Set down the listing below verbatim, but only from its first line through the line containing "r2SCAN (VASP) | 8×7×7 | not given".

* [LISTED RECORDS]
__________________________________________________

Ni8B3C (P422)

Ni8B3C was built from Ni2B (I4/mcm) by replacing 25% of the B by C in an ordered pattern.

We optimised the atoms and lattice with plane-wave r2SCAN in our DFT code, keeping the symmetry. For comparison we relaxed it with the hybrid HSE06 (our DFT code) and PBEsol (our DFT code).

Computing times, on virtual CPUs of a shared AMD EPYC server
Method | k-points | One run
r2SCAN (our DFT code) | 8×7×7 | 82 s on 1 CPU
r2SCAN (VASP) | 8×7×7 | not given
PBEsol (our DFT code) | 8×7×7 | 53 s on 1 CPU
SCAN (VASP) | 8×7×7 | not given
HSE06 (our DFT code) | 8×7×7 | 64 s on 8 CPUs
RPA@r2SCAN (VASP) | n/a | not given
One run is the wall time to compute the 12-atom cell from scratch, at fixed geometry with those k-points, plus any analysis of its bands, orbitals and charges, which differs between methods. The RPA's time for a cell covers about twenty starts of its program, on the primitive cell and several k-meshes, which count as one run.

The properties listed below are for a state with no moment on Ni. The formation energy's elemental references include diamond-cubic C. HSE06 tends to make a metal's bands too wide and its moments too large, so a GGA is often nearer to measurement. The density of states is a broadened average over interpolated bands, and can be 20% or more from the value at the Fermi level itself.

The crystal is tetragonal (P422). Its primitive cell in extended XYZ format, in Å:
12
Lattice="0 0 4.2698 -4.8875 0 0 0 -4.8875 0" pbc="T T T"
C 0 0 1.067
B -2.444 -2.444 3.202
B 0 0 3.202
B -2.444 -2.444 1.067
Ni -4.059 -1.596 0.006
Ni -1.596 -4.059 2.129
Ni -3.292 -0.829 2.129
Ni -0.829 -3.292 0.006
Ni -3.292 -4.059 0.006
Ni -0.829 -1.596 2.129
Ni -4.059 -3.292 2.129
Ni -1.596 -0.829 0.006

At 0 K, PBEsol finds it unstable, with imaginary vibration at the zone centre (down to 30i cm⁻¹). The RPA's numerical error is about 5 meV per atom in a crystal with a clear gap and 15 in one without, or at times three times that, so it doesn't resolve smaller differences. Its formation energies count from magnetic elements whose own energies can be 0.1 to 0.2 eV per atom off. In RPA@r2SCAN (VASP), at the r2SCAN geometry, this crystal's formation energy from the elements is −0.039 eV/atom.

Property | r2SCAN | HSE06 | PBEsol
Formation energy (eV/atom) | −0.095 | −0.021 | −0.164
Volume per atom (Å³) | 8.50 | 8.46 | 8.45
Bulk modulus (GPa) | n/a | n/a | 281
Density of states within 0.4 eV of E_F (states/eV per atom) | 0.60 | 0.36 | 0.63
Shear modulus (GPa) | n/a | n/a | 94
Debye temperature from elasticity (K) | n/a | n/a | 548

It has no band gap in r2SCAN, and the states at the Fermi level are mainly Ni d. It has none in HSE06 either.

Computed properties of Ca5MgTe6 (P31m)

This crystal was built from MgTe (P63mc) by replacing 83.3% of the Mg by Ca in an ordered pattern.

Method
VASP relaxed the cell in r2SCAN, with PBE PAW potentials (Mg, Ca_sv, Te), a 450 eV cutoff, Gaussian smearing of 0.02 eV. That geometry also served for the hybrid HSE06 (VASP).

Computing times, on virtual CPUs of a shared Intel Xeon server
Method | k-points | One run
r2SCAN (VASP) | 4×4×4 | not given
TASK (GPAW) | 4×4×4 | 23 min on 4 CPUs
TASK (GPAW, second run) | 4×4×4 | 30 min on 4 CPUs
HSE06 (VASP) | 2×2×2 | not given
HSEsol (VASP) | 2×2×2 | not given
One run is the wall time to compute the 12-atom cell from scratch, at fixed geometry with those k-points, plus any analysis of its bands, orbitals and charges, which differs between methods.

The cell's proportions changed by 37% as it relaxed. Spin-orbit coupling is left out of the properties listed below, though the crystal holds Te. For the thermal conductivity, force constants were fitted to randomly displaced supercells, with k-meshes of their own, for the phonons' Boltzmann equation with three-phonon, four-phonon and isotope scattering. The crystal is perfect, ordered and at its 0 K volume, and conduction and scattering by electrons are left out. With r2SCAN or PBEsol, half of about 90 measured crystals came within a fifth and nine in ten within a factor of 2, not counting the softest and most anharmonic, for which no value is given. Heat that tunnels between modes is added, by Wigner's formula. Where no program gave Born charges under r2SCAN, PBEsol's were used, which in eleven tests changed a value by up to 4%. Where vibrations are sensitive to thermal motion, as here, PBEsol has typically come out a sixth too low. A random alloy can conduct several times less than an ordered one, and tens of times less if its masses differ widely.

Structure
The crystal is trigonal (P31m). Its primitive cell in POSCAR format:
Ca5MgTe6
1.0
0 0 6.3364
0 9.1959 0
-7.9639 -4.598 0
Ca Mg Te
5 1 6
Direct
0.9317 0.3377 0
0.9317 0.6667 0.6711
0.9317 0.9956 0.3289
0.4326 0 0.6667
0.4326 0.3333 0.3333
0.4701 0.6667 0
0.4312 0.3541 0
0.4312 0.6667 0.6874
0.4312 0.9792 0.3126
0.9325 0 0.6667
0.9325 0.3333 0.3333
0.9311 0.6667 0

Properties
Property | Method and value
Band gap (eV) | r2SCAN gives 2.37, HSE06 gives 2.83
Formation energy (eV/atom) | r2SCAN gives −1.631
Volume per atom (Å³) | r2SCAN gives 38.67
Mean lattice thermal conductivity at 300 K (W/(m K)) | r2SCAN gives 2.64

In r2SCAN the gap is direct in this ordered cell; the valence edge is mainly Te p; the conduction edge is mainly Ca d.

Stability
At 0 K, r2SCAN finds no imaginary vibration at the zone centre. The machine-learned potential PET-OMAD-S relaxes the crystal into a higher symmetry, or very nearly so.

Computed properties of Nb4CN3 (Fmm2)

This crystal was derived from NbN (P-6m2) by replacing 25% of the N by C in an ordered pattern.

Method
We optimised the atoms and lattice with plane-wave r2SCAN in our DFT code, keeping the symmetry. For comparison we relaxed it with the hybrid HSE06 (our DFT code) and PBEsol (our DFT code).

Computing times, on virtual CPUs of a shared AMD EPYC server
Method | k-points | One run
r2SCAN (our DFT code) | 9×9×9 | 75 s on 1 CPU
PBEsol (our DFT code) | 9×9×9 | 64 s on 1 CPU
OFR2 (VASP) | 9×9×9 | not given
r2SCAN+SOC (our DFT code) | 9×9×9 | 1.9 min on 2 CPUs
HSE06 (our DFT code) | 7×7×7 | 54 s on 4 CPUs
RPA@r2SCAN (VASP) | n/a | not given
One run is the wall time to compute the 8-atom cell from scratch, at fixed geometry with those k-points, plus any analysis of its bands, orbitals and charges, which differs between methods. The RPA's time for a cell covers about twenty starts of its program, on the primitive cell and several k-meshes, which count as one run.

The formation energy's elemental references include diamond-cubic C. HSE06 tends to make a metal's bands too wide and its moments too large, so a GGA is often nearer to measurement. The density of states is a broadened average over interpolated bands, and can be 20% or more from the value at the Fermi level itself.

Structure
data_Nb4CN3
_symmetry_space_group_name_H-M 'Fmm2'
_symmetry_Int_Tables_number 42
_cell_length_a 5.728
_cell_length_b 5.959
_cell_length_c 10.314
_cell_angle_alpha 90
_cell_angle_beta 90
_cell_angle_gamma 90
loop_
_atom_site_label
_atom_site_fract_x
_atom_site_fract_y
_atom_site_fract_z
C1 0 0 0.5848
N1 0 0.2532 0.3327
N2 0 0 0.083
Nb1 0.25 0.25 0.0003
Nb2 0.2511 0 0.2497

Stability
At 0 K, r2SCAN finds no imaginary vibration at the zone centre. Its r2SCAN energy of mixing from NbN and NbC in the P-6m2 structure is −29 meV/atom. The RPA's numerical error is about 5 meV per atom in a crystal with a clear gap and 15 in one without, or at times three times that, so it doesn't resolve smaller differences. In RPA@r2SCAN (VASP), at the r2SCAN geometry, this crystal's formation energy from the elements is −0.995 eV/atom, and its energy of mixing from NbN and NbC in the P-6m2 structure is −18.3 meV/atom.

Properties
Formation energy (eV/atom): r2SCAN gives −1.093, HSE06 gives −1.044, PBEsol gives −1.084
Volume per atom (Å³): r2SCAN gives 11.00, HSE06 gives 10.80, PBEsol gives 10.79
Bulk modulus (GPa): HSE06 gives 335, PBEsol gives 324
Density of states within 0.4 eV of E_F (states/eV per atom): r2SCAN gives 0.36, HSE06 gives 0.31, PBEsol gives 0.36
Shear modulus (GPa): HSE06 gives 219, PBEsol gives 202
Debye temperature from elasticity (K): HSE06 gives 772, PBEsol gives 743

It has no band gap in r2SCAN, and the states at the Fermi level are mainly Nb d. It has none in HSE06 either. The machine-learned potential MACE-MPA-0 disagrees on the shear modulus, giving 139 GPa.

Nb3C4 (Immm)

This crystal was built from Ta3B4 (Immm) by replacing Ta by Nb, then replacing B by C.

Method
The geometry is from r2SCAN (500 eV cutoff) under symmetry constraints. Values from the hybrid HSE06 and PBEsol follow a separate relaxation.

Computing times, on virtual CPUs of a shared AMD EPYC server
Method | k-points | One run
r2SCAN | 11×11×11 | 59 s on 1 CPU
PBEsol | 11×11×11 | 44 s on 1 CPU
r2SCAN (second run) | 11×11×11 | 94 s on 2 CPUs
HSE06 | 9×9×9 | 77 s on 6 CPUs
One run is the wall time to compute the 7-atom cell from scratch, at fixed geometry with those k-points, plus any analysis of its bands, orbitals and charges, which differs between methods.

The cell's proportions changed by 34% as it relaxed. A machine-learned potential finds that this structure, once disturbed, distorts and gains at least 176 meV per atom. The formation energy's elemental references include diamond-cubic C. HSE06 tends to make a metal's bands too wide and its moments too large, so a GGA is often nearer to measurement. The density of states is a broadened average over interpolated bands, and can be 20% or more from the value at the Fermi level itself.

Structure
The crystal is orthorhombic (Immm). Its primitive cell in POSCAR format:
Nb3C4
1.0
0.0001 0 -3.8005
-2.9529 0 -0.0001
-1.4764 6.5202 -1.9003
C Nb
4 3
Direct
0.5519 0.5519 0.8961
0.4481 0.4481 0.1039
0.1553 0.6553 0.6894
0.8447 0.3447 0.3106
0 0 0
0.3242 0.8242 0.3517
0.6758 0.1758 0.6483

Properties
Property | r2SCAN | HSE06 | PBEsol
Formation energy (eV/atom) | 0.227 | 0.256 | 0.223
Volume per atom (Å³) | 10.45 | 10.23 | 10.17
Bulk modulus (GPa) | 265 | 283 | 279
Density of states at E_F (states/eV per atom) | 0.45 | 0.36 | 0.45
Shear modulus (GPa) | 104 | 132 | 118
Debye temperature from elasticity (K) | 573 | 640 | 606
Highest phonon at Γ (cm⁻¹) | n/a | 1394 | 1355

It has no band gap in r2SCAN, and the states at the Fermi level are mainly Nb d and C p. It has none in HSE06 either. The machine-learned potential PET-MAD-S 1.6 has no result, as it relaxes the crystal to another structure.

Stability
At 0 K, PBEsol finds no imaginary vibration at the zone centre. In r2SCAN it is unstable against its elements.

__________________________________________________

* [TASK RESULT]
Ni8B3C (P422)

Ni8B3C was built from Ni2B (I4/mcm) by replacing 25% of the B by C in an ordered pattern.

We optimised the atoms and lattice with plane-wave r2SCAN in our DFT code, keeping the symmetry. For comparison we relaxed it with the hybrid HSE06 (our DFT code) and PBEsol (our DFT code).

Computing times, on virtual CPUs of a shared AMD EPYC server
Method | k-points | One run
r2SCAN (our DFT code) | 8×7×7 | 82 s on 1 CPU
r2SCAN (VASP) | 8×7×7 | not given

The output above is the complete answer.